Apply neuroscience in your classroom!

I recently visited Barry Rubiou over at West Bay University’s Cognition Lab. There, they are working on a brand new form of instruction guided by the latest findings in neural imagining. They call this ‘Neuro-Scientific Pedagogy’ or NSP for short and it offers the potential to totally revolutionise the work of schools.

You can do this yourself with some brain clip art

Different sections of the brain highlighted in different colours.

Brain scanning studies conducted in Rubiou’s lab have demonstrated that we learn less efficiently when under extreme duress, when in physical pain or when intoxicated. We never knew this before and it totally explains why traditional forms of instruction are completely ineffective.

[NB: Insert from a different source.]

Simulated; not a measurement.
{"formula": "Sc2InAl", "space_group": "Cmmm", "property": "plasma frequency and Fermi velocity", "method": {"name": "r²SCAN", "program": "The DFT code and BoltzTraP2 26.3.1", "known_error": "In our tests on 28 metals, its plasma frequencies missed the measured ones by 13% in the median and were mostly too high, most of all in the magnets Fe and FeSn, at 1.7 and 2.6 times the measured."}, "notes": ["BoltzTraP2 interpolated the bands from 3696 irreducible k-points. The sums over the Fermi surface are at 300 K, without spin–orbit coupling. The plasma frequency is Drude's, unscreened. All electrons are taken to have one mean free path λ, which isn't calculated. Correlations that make electrons heavier are left out.", "These are the figures of the magnetic order that is given, and can change much with that order.", "The remaining notes are on the crystal's structure and ground state.", "r²SCAN can give a metal moments that are too large, or that the real one lacks, and can choose the wrong order."], "caution": "The crystal's structure or ground state is in some doubt; see the notes after the results.", "structure": {"cell": {"a": 6.21, "b": 8.56, "c": 3.136}, "sites": [["Sc", "4e", 0.25, 0.25, 0], ["In", "2c", 0.5, 0, 0.5], ["Al", "2d", 0, 0, 0.5]], "relaxed_in": "r²SCAN", "starting_structure": "a calculated one from the Alexandria database"}, "values": {"plasma_frequency_eV": 3.78, "rms_fermi_velocity_1e5_m_per_s": 4.58, "resistivity_times_mean_free_path_1e-16_ohm_m2": 17.7, "lowest_plasma_frequency_eV": 3.72, "highest_plasma_frequency_eV": 3.82, "resistivity_times_mean_free_path_along_best_axis_1e-16_ohm_m2": 17.1, "resistivity_times_mean_free_path_along_worst_axis_1e-16_ohm_m2": 18.3}, "ground_state": {"method": "r²SCAN", "program": "dft", "energy_above_hull_meV_per_atom": 22, "magnetic_order": "antiferromagnetic", "kind_of_order_is_decided_in_this_method": false}, "notes_on_the_results": {"notes": ["The plasma frequency is 3.82 eV along a, 3.80 along c and 3.72 along b, with a root mean square of 3.78. On their own k-mesh, these sums have 0.54 states per eV and atom at the Fermi level.", "The resistivity times λ is 17.1 × 10⁻¹⁶ Ω m² along b, 17.6 along a and 18.3 along c, with a harmonic mean of 17.7.", "The remaining notes are on the crystal's structure and ground state.", "Another structure of this formula, one from Alexandria in space group P4/mmm, lies 13 meV per atom below the crystal.", "The magnetic order is undecided, since the lowest states are too close to rank with confidence."]}, "run_times": {"this_property": ["r²SCAN single point with band energies, 12 runs (8 atoms, 1,248 k-points, spin-polarised): from 19 s (bands at 540 k-points) to 47 s (bands at 1,232 k-points) on 16 vCPUs, summing to 6.6 min.", "BoltzTraP2, band interpolation and Boltzmann transport, 4 runs (8 atoms): from 8 s (12 bands, 90 irreducible k-points) to 25 s (16 bands, 1,392 irreducible k-points) on 4 vCPUs (AMD EPYC), summing to 58 s.", "BoltzTraP2, band interpolation and Boltzmann transport (8 atoms, 16 bands, 3,696 irreducible k-points): 54 s on 32 vCPUs (Intel Xeon).", "Together these used 2.3 vCPU-hours."]}}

Rubiou’s team have also identified that our brains actually grow when we make a mistake! This happens even if we are not aware that we have made a mistake. It also happens before we have even made a mistake. This has massive implications. For instance, teachers should guide students to make as many mistakes as possible and assessments should credit mistakes more than correct answers.

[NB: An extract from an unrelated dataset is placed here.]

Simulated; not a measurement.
{"formula": "Sr2ScGaTe5", "space_group": "Cmc2_1", "property": "band gap", "method": {"name": "HSE06, without phonons or spin–orbit coupling, but for the values that name the coupling", "program": "dft", "known_error": "In our tests on 150 semiconductors to which it gave 1 to 4 eV, HSE06 missed the measured gap by 0.3 eV on average, and was up to about 1 eV too narrow in ionic ones."}, "notes": ["The change that spin–orbit coupling makes to the gap is from HSE06 made self-consistent with it.", "In our tests on 16 gaps under 4 eV, HSE06 with the coupling was 0.2 eV narrower than measured on average, and it can be 1 eV narrower in an ionic crystal."], "values": {"band_gap_eV": 1.31, "gap_type": "direct", "valence_top_at": "Γ", "conduction_bottom_at": "Γ", "least_direct_gap_eV": 1.31, "band_gap_with_spin_orbit_eV": 1.04, "least_direct_gap_with_spin_orbit_eV": 1.04}, "structure": {"cell": {"a": 4.292, "b": 19.579, "c": 13.624}, "sites": [["Sr", "4a", 0, 0.1202, 0], ["Sr", "4a", 0, 0.1281, 0.3635], ["Sc", "4a", 0, 0.207, 0.6594], ["Ga", "4a", 0, 0.4388, 0.2514], ["Te", "4a", 0, 0.0488, 0.6376], ["Te", "4a", 0, 0.2923, 0.0162], ["Te", "4a", 0, 0.3093, 0.313], ["Te", "4a", 0, 0.3523, 0.6796], ["Te", "4a", 0, 0.4983, 0.9162]], "relaxed_in": "r²SCAN+rVV10", "starting_structure": "a calculated one from the Alexandria database"}, "ground_state": {"method": "r²SCAN+rVV10", "program": "dft", "energy_above_hull_meV_per_atom": 16, "band_gap_eV": 0.96, "band_gap_with_spin_orbit_eV": 0.7, "magnetic_order": "none"}, "run_times": {"this_property": ["HSE06 single point with band energies (18 atoms, 24 k-points, bands at 2 k-points): 37 s on 32 vCPUs (AMD EPYC).", "HSE06 single point (18 atoms, 10 k-points): 26 s on 16 vCPUs (AMD EPYC).", "HSE06+SOC single point (18 atoms, 10 k-points): 86 s on 32 vCPUs (AMD EPYC).", "Together these used 73 vCPU-minutes."]}}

But this isn’t all. Rubiou is set on developing a totally new and unique pedagogy. He thinks that because of neurons, children should not be taught artificial procedures. “We know from scans that the brain privileges narrative,” he explains. So, instead of teaching children maths, we should consider embedding a maths problem in a story about a duck and a briefcase. Students will then use their own strategies to solve the problem; a problem that will now be irresistible. After all, that’s what real mathematicians do – it’s how Newton made-up calculus!

So watch this space. The neuroscience revolution is set to utterly change the education landscape. Expect more ideas that you’ve never heard about before and that nobody can disagree with because brain scans.